Should forensic testimony about “rape trauma syndrome” be excluded in civil suits where a rape victim is seeking damages for psychological harm? Based on an opinion by the Washington Court of Appeals in 2010, it appears the answer is this: It depends on the purpose of the testimony.

The opinion was issued in the case of Carlton v. Vancouver Care. In this case, it was undisputed that a woman suffering from severe dementia had been raped by an attendant while residing in a “memory care” facility operated by the defendant Vancouver Care, LLC. She died 13 months later. Her estate then sued the care facility for damages. The central issue was whether and to what extent Ms. Carlton had suffered psychological harm as a result of the rape.

Ms. Carlton had not been in a position to be interviewed or tested after the rape to assess her damages. She “had limited language skills, could not carry on a conversation, and could make only one or two word responses to questions.” The court noted that she “knew her name but was unaware of place or time.”

The estate retained two forensic experts to describe the probable effects of a rape on the victim, and to show that the available data (e.g., Ms. Carlton’s elevated vital signs) reflected emotional impacts of the rape. Both experts concluded she had been traumatized. One expert, Dr. Ann Burgess, supported her conclusion by citing the “rape trauma syndrome,”  as well as the concept of “implicit memory.”

The defendant Vancouver Care argued that neither “rape trauma syndrome” nor the concept of “implicit memory” met the Frye standard.

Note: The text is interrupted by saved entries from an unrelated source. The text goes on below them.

CuAl2 (I4/mcm), free-standing 1.48 nm diameter [100] nanowire, 72 atoms per repeat, as Al48Cu24, 300 K, current along the wire
functional: r2SCAN meta-GGA
remark: not checked against measurements; partly reconstructed from the ideal cut; the k-mesh may miscount a channel
conductance in the ballistic limit (Fermi energy shifted by -0.2 eV): 11.0 G₀
conductance in the ballistic limit (Fermi energy shifted by -0.1 eV): 11.1 G₀
conductance in the ballistic limit (Fermi energy shifted by +0.1 eV): 11.8 G₀
conductance in the ballistic limit (Fermi energy shifted by +0.2 eV): 10.0 G₀

amorphous TiO2 film surface with an areal OH density of 4.1/nm², reaction [C4H9S]* + MoCl5 → Cl* + [C4H9S]MoCl4 at a full inhibitor layer of butanethiol (bound by BuSH + OH* → C4H9S* + H2O; 2.7 per nm²), lateral cell area: 1.46 nm²
functional: rev-vdW-DF2//r2SCAN+rVV10
remark: not checked against measurements; from a constrained structure, not a true saddle; one patch of a glass that a learned potential made; the products lie above the transition state
E_TS relative to the separated reactants: -1.32 eV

Calculated properties

ThNiC (P42/mmc); r2SCAN; density ρ: 10.05 g/cc; energy of cohesion: 6.46 eV/atom; DOS at EF: 0.679 per eV per atom
OsRu₂YB₂ (Cmmm, No. 65); r2SCAN; net magnetic moment μ: 0.00 μB per atom
Sc₂LiO₃ (I4₁/amd, No. 141); a learned potential, on slabs that it relaxed and DFT didn't; area-weighted surface energy of the Wulff shape (MLIP-relaxed slabs, no DFT relaxation): 1.35 J/m^2; relative area of the predominant {hkl} family on the equilibrium crystal shape (ECS), from MLIP-optimized slabs without DFT reoptimization: 31 %; equilibrium crystal shape (ECS) flatness (slabs relaxed by ML potential, not DFT): 1; elongation of the equilibrium crystal shape from slabs relaxed with a machine-learned potential rather than DFT: 1; equilibrium morphology sphericity (slabs optimised by ML potential, not by DFT): 0.88
tantalum monohydride (TaH) (P3₁21, No. 152); PBEsol; phonon-limited electrical resistivity at 300 K in the lowest-resistivity direction: 12.05 μΩ·cm; resistivity anisotropy ρ_max/ρ_min: 1.03; ρph(77 K) from Ziman's resistivity formula: 2.11 μΩ·cm; relative temperature coefficient of the electron-phonon resistivity, d(ln ρ)/dT, at 300 K: 0.37 % per K; Drude transport lifetime τtr at T = 300 K: 12.0 fs; ħω_p (PBEsol): 5.76 eV
ZrGa3SiTe (P4/nmm); r2SCAN; integrated solar absorptance A_sol of an optically flat surface: 28 %; −ε1/ε2 at 633 nm: 0.36; reflectivity at 633 nm: 69 %; luminous transmittance in daylight (10 nm film): 14 %; reflectance contrast between polarisations at 633 nm: 4 points
BaTeO3 (Ama2); G0W0@r²SCAN (with r²SCAN's spin-orbit coupling added); computed min. direct gap (G0W0, incl. SOC): 4.58 eV; computed offset of the smallest direct gap above the band gap in G0W0 with SOC: 0.03 eV
stannite Cu2ZnSiTe4 (I-42m); r2SCAN; mean atomic volume: 26.6 Å³ per atom
L21 InAu₂Th, temperature: 300; self-consistent phonons (a learned potential corrected by PBEsol, on DFT's structure as the potential relaxed it when warm); lowest static phonon frequency in the superlattice at 300 K (SCPH, PBEsol-corrected potential): 19 cm^-1; lowest static phonon frequency among modes that double the unit cell at 300 K from SCPH using a potential corrected to PBEsol: 19 cm^-1; static SCPH frequency of the lowest Γ-point optical mode at 300 K with a PBEsol-corrected potential: 73 cm^-1; σ^A (300 K, SCPH, PBEsol-corrected MLIP): 0.30; average atomic volume at 300 K calculated within SCPH on a PBEsol-corrected potential: 22.34 Å³ per atom; vibrational free energy at 300 K (SCPH, PBEsol-corrected ML potential): -82.6 meV/atom; vs measured: volume 22.09 Å³/atom (diffraction)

The defendant also pointed out that the Washington Supreme Court (in State v. Black, 1987) had previously ruled that testimony about “rape trauma syndrome” was inadmissible.

The trial judge agreed with Vancouver Care, and ruled that testimony about rape trauma syndrome and “implicit memory” would not be allowed at the trial.

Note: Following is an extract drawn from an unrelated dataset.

HSE06 gives NaAlSe2 (I-42d, No. 122) (uniaxially strained by -0.8% along [110]) a volume of 26.4 Å³/atom. Experimentally, unstrained NaAlSe2 (C2/c) has a volume of 24.88 Å³/atom (diffraction). PBEsol gives Cu3SbSe4 (Pc) a formation energy of -0.11 eV/atom. Experiment gives Cu3SbSe4 (I-42m) a formation enthalpy of -178 kJ/mol (at 298 K, by electromotive force measurements). LDA predicts that MoVSeTe3 (P3m1, No. 156) has an average DOS within approximately ±0.4 eV of the Fermi level of 0.401 states/eV per atom, a spin polarization near the Fermi level of -17.17 % and a largest atomic spin magnetic moment of 0.888 μ_B. SCAN+rVV10 gives HfTaFe4 (P-3m1, No. 164) an average DOS within approximately ±0.4 eV of the Fermi level of 0.751 states/eV per atom, a spin polarization near the Fermi level of 0.66 % and a largest atomic spin magnetic moment of 2.452 μ_B. HSE06+D3 predicts that LaFCl2 (R3m, No. 160) (uniaxially strained by +1.5% along [1-100]) has a volume of 24.7 Å³/atom. MS1 predicts that YFeB (P4/nmm) (+1% biaxial strain in the (001) plane) (remark: doubtful: it relaxed to a cell whose proportions differ from the given one's by over 8%) has a net magnetic moment μ of 0.53 Bohr magnetons per atom. MACE-MPA-0 (machine-learned potential) predicts that PuGe2 (C2/c, No. 15) (uniaxially strained by +2.25% along [001]) has an elastic strain energy of 1.256 meV atom⁻¹ and a σ_uniaxial (tensile > 0) of 0.716 GPa. HSE06 predicts that FeCo9Pd2 (P3m1, No. 156) (using the FeCo9Ni2 cell parameters) (remark: doubtful: the cell isn't fully relaxed) has a computed band gap Eg of 0.00 eV. PBEsol predicts that C15 ZrCo2 (Fd-3m) (remark: without LO-TO splitting) has a highest-frequency Γ mode without LO–TO splitting of 313 cm^-1. PBEsol predicts that CrVZrN3 (P3m1, No. 156) has a length of lattice vector a of 3.039 Å, a c-axis lattice parameter of 7.165 Å, a ρ of 6.845 g/cm^3, an average nearest-neighbor distance of 2.087 Å, a shortest V–neighbor distance in the first coordination shell of 2.060 Å and a longest V bond length in the first coordination shell of 2.113 Å. HSE06 predicts that YPt2Ge2 (I4/mmm, No. 139) has a volume of 18.4 Å³/atom. PBEsol gives MgSnP2O8 (C2/m, No. 12) (biaxial ε∥ = -1%, (010) plane) (remark: doubtful) a mh* (harmonic average over directions) of 1.948 mₑ. HSE06 gives calcium nitride (Ca3N2) (P63/mmc, No. 194) a volume of 19.1 Å³/atom. r2SCAN gives Cs2AgSnBr5Cl (I4mm, No. 107) an average DOS within approximately ±0.2 eV of the Fermi level of 0.135 states/eV per atom, an arithmetic mean of the Voigt and Reuss shear moduli of 11.68 GPa, a Young's modulus (Voigt–Reuss–Hill average) of 30.67 GPa, a second-order elastic constant C11 of 41.23 GPa, a second-order elastic constant C12 of 22.51 GPa and a second-order elastic constant C13 of 18.22 GPa. BLYP predicts that Ag3In (I4/mmm) (-1.6% uniaxial strain along [001]) has a volume of 20.6 Å³/atom. Experimentally, unstrained Ag3In (Pm-3m) has a volume of 17.79 Å³/atom (diffraction). vdW-DF-cx+U predicts that Cs2NaFeClF5 (I4mm) has a largest atomic spin magnetic moment of 4.352 μ_B.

The Court of Appeals reversed the trial judge, pointing out that the Washington Supreme Court had not rejected the “rape trauma syndrome” per se. Rather, the Court in State v. Black had ruled only that “rape trauma syndrome” had not been established as a “scientifically reliable means of proving a rape occurred.” Therefore, testimony about “rape trauma syndrome” was not permitted when the defendant denies having committed a rape.

As noted by the Court of Appeals, the defendant in the case at hand did not deny that Ms. Carlton had been raped. Hence, the purpose of testimony about “rape trauma syndrome” was not to prove she had been raped, but instead was “to help explain the trauma process and the manner in which a victim reacts to rape.” The court also noted that the concept of “implicit memory” (along with the related concept of “conditioned fear response”) was generally accepted, thus leaving only one question, namely, whether testimony about these subjects would assist the jury as per Evidence Rule 702. Considering the facts of this case, the court found that such testimony would be of assistance, and should be allowed.

The Court of Appeals noted that appellate courts in several other states have reached the same conclusion that it did; i.e., “rape trauma syndrome” testimony will be of assistance to the jury and should be admitted, provided it is offered only to explain the rape victim’s reaction to the assault, and not to prove that rape occurred.